REQUIRED WORK:
Scan the entries below for the word "indium", then copy each line that holds it.

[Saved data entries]
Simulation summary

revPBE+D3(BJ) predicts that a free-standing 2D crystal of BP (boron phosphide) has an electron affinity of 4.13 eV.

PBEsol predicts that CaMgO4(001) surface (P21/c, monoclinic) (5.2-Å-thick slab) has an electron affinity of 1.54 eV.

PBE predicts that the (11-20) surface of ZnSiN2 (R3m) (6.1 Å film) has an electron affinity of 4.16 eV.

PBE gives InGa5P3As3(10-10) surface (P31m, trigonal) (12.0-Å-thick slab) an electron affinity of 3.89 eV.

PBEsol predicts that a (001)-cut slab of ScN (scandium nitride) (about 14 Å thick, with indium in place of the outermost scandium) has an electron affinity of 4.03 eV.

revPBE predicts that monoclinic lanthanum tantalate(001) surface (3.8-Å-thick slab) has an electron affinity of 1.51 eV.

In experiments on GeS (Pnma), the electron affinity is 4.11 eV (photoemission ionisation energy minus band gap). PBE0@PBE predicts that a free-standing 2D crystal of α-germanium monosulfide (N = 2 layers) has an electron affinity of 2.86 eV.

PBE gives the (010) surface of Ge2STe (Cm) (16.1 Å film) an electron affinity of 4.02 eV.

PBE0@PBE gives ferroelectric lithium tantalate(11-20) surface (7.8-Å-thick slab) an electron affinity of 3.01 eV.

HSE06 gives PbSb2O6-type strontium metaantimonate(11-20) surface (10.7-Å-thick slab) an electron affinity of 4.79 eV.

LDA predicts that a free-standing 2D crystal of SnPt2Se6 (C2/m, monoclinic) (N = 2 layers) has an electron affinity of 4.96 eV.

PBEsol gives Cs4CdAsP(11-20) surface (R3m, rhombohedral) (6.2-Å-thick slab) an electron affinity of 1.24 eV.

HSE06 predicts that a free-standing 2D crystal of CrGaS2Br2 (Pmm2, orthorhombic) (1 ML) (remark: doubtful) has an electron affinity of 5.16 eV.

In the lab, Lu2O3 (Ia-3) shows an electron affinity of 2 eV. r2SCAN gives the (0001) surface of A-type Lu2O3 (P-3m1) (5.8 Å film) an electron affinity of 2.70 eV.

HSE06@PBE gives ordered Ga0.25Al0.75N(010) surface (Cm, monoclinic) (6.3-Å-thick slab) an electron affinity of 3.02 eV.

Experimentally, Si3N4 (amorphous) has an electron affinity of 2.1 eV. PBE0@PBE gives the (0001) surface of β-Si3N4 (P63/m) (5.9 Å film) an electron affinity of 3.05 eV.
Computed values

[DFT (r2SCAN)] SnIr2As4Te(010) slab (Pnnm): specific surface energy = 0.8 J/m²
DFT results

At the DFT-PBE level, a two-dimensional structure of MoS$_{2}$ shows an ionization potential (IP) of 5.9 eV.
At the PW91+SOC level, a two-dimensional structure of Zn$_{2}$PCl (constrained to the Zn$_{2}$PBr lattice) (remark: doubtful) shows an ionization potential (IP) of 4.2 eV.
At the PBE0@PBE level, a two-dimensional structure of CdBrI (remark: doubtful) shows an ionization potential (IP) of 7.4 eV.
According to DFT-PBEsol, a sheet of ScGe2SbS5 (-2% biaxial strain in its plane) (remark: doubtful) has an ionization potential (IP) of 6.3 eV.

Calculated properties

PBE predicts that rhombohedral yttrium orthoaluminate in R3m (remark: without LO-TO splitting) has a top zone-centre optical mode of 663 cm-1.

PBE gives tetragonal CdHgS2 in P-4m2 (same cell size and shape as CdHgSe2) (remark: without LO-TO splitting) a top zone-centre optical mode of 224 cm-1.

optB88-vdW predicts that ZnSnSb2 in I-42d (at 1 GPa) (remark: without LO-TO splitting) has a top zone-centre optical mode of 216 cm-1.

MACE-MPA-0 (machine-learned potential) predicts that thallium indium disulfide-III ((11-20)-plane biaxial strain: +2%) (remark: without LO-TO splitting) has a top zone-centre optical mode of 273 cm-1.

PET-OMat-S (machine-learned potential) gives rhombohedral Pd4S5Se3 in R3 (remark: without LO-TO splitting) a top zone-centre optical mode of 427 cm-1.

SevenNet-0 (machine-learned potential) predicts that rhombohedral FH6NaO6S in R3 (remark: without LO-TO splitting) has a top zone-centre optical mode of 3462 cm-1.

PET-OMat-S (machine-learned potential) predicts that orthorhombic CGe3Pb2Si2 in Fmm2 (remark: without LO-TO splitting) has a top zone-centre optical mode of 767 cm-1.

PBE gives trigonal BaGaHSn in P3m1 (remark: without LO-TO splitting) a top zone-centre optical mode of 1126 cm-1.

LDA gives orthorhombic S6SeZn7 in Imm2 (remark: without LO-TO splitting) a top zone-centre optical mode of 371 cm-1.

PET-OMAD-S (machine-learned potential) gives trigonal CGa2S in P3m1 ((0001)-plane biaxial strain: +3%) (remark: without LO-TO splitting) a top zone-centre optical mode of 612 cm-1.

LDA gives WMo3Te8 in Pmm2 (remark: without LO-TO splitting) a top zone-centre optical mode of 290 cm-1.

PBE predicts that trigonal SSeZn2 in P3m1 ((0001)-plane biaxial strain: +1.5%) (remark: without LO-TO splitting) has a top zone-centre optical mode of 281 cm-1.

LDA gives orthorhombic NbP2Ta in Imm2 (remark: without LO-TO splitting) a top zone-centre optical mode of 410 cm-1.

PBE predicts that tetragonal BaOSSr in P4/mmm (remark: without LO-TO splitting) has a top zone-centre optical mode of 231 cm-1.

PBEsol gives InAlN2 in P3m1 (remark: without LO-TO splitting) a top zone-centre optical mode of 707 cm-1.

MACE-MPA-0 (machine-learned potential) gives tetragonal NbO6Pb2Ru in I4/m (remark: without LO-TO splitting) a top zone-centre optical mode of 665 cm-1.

EXERCISE RESULT:
PBEsol predicts that a (001)-cut slab of ScN (scandium nitride) (about 14 Å thick, with indium in place of the outermost scandium) has an electron affinity of 4.03 eV.
MACE-MPA-0 (machine-learned potential) predicts that thallium indium disulfide-III ((11-20)-plane biaxial strain: +2%) (remark: without LO-TO splitting) has a top zone-centre optical mode of 273 cm-1.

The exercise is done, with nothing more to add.